# About this exercise
Retype the records exactly, including every line.

# Excerpted data
Simulation summary

| formula | space group | system | theory | remark | result | observed |
|---|---|---|---|---|---|---|
| KTlCdSnTe4 | I222 | - | HISS | - | effective mass of electrons 0.32 m_e | - |
| Ca6Sn2O | P-3m1 | neutral He_i, 27-atom cell, μi = μi(pure element) | PET-OMAD-S (machine-learned potential) | - | formation energy 1.70 eV | - |
| In6GaN7 | Imm2 | neutral Ga_i, 28-atom cell, μi = μi(pure element) | SCAN+rVV10 | doubtful: it includes the strain energy of another functional's geometry | formation energy 4.28 eV | - |
| wurtzite ZnO | P63mc | - | WC | - | C11 222.0 GPa; C33 214.8 GPa | C11 = 209.7 GPa (single crystal, 300 K), C33 = 211 GPa |
| SrMg2In6 | Immm | - | r2SCAN+SOC | doubtful: it includes the strain energy of another functional's geometry | ΔHf -0.25 eV atom⁻¹ | - |
| RbNaO | P4/nmm | (100) surface, 8.1 Å film | r2SCAN | - | surface energy σ 0.44 J/m² | - |
| YWN3(010) surface | C2/m | 5.3 Å thick film | PBEsol | - | calculated energy band gap 0.26 eV | - |
| Y6AlTe2 | P-62m | - | PBEsol | - | calculated energy band gap 0.00 eV | - |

# Completed task
Simulation summary

| formula | space group | system | theory | remark | result | observed |
|---|---|---|---|---|---|---|
| KTlCdSnTe4 | I222 | - | HISS | - | effective mass of electrons 0.32 m_e | - |
| Ca6Sn2O | P-3m1 | neutral He_i, 27-atom cell, μi = μi(pure element) | PET-OMAD-S (machine-learned potential) | - | formation energy 1.70 eV | - |
| In6GaN7 | Imm2 | neutral Ga_i, 28-atom cell, μi = μi(pure element) | SCAN+rVV10 | doubtful: it includes the strain energy of another functional's geometry | formation energy 4.28 eV | - |
| wurtzite ZnO | P63mc | - | WC | - | C11 222.0 GPa; C33 214.8 GPa | C11 = 209.7 GPa (single crystal, 300 K), C33 = 211 GPa |
| SrMg2In6 | Immm | - | r2SCAN+SOC | doubtful: it includes the strain energy of another functional's geometry | ΔHf -0.25 eV atom⁻¹ | - |
| RbNaO | P4/nmm | (100) surface, 8.1 Å film | r2SCAN | - | surface energy σ 0.44 J/m² | - |
| YWN3(010) surface | C2/m | 5.3 Å thick film | PBEsol | - | calculated energy band gap 0.26 eV | - |
| Y6AlTe2 | P-62m | - | PBEsol | - | calculated energy band gap 0.00 eV | - |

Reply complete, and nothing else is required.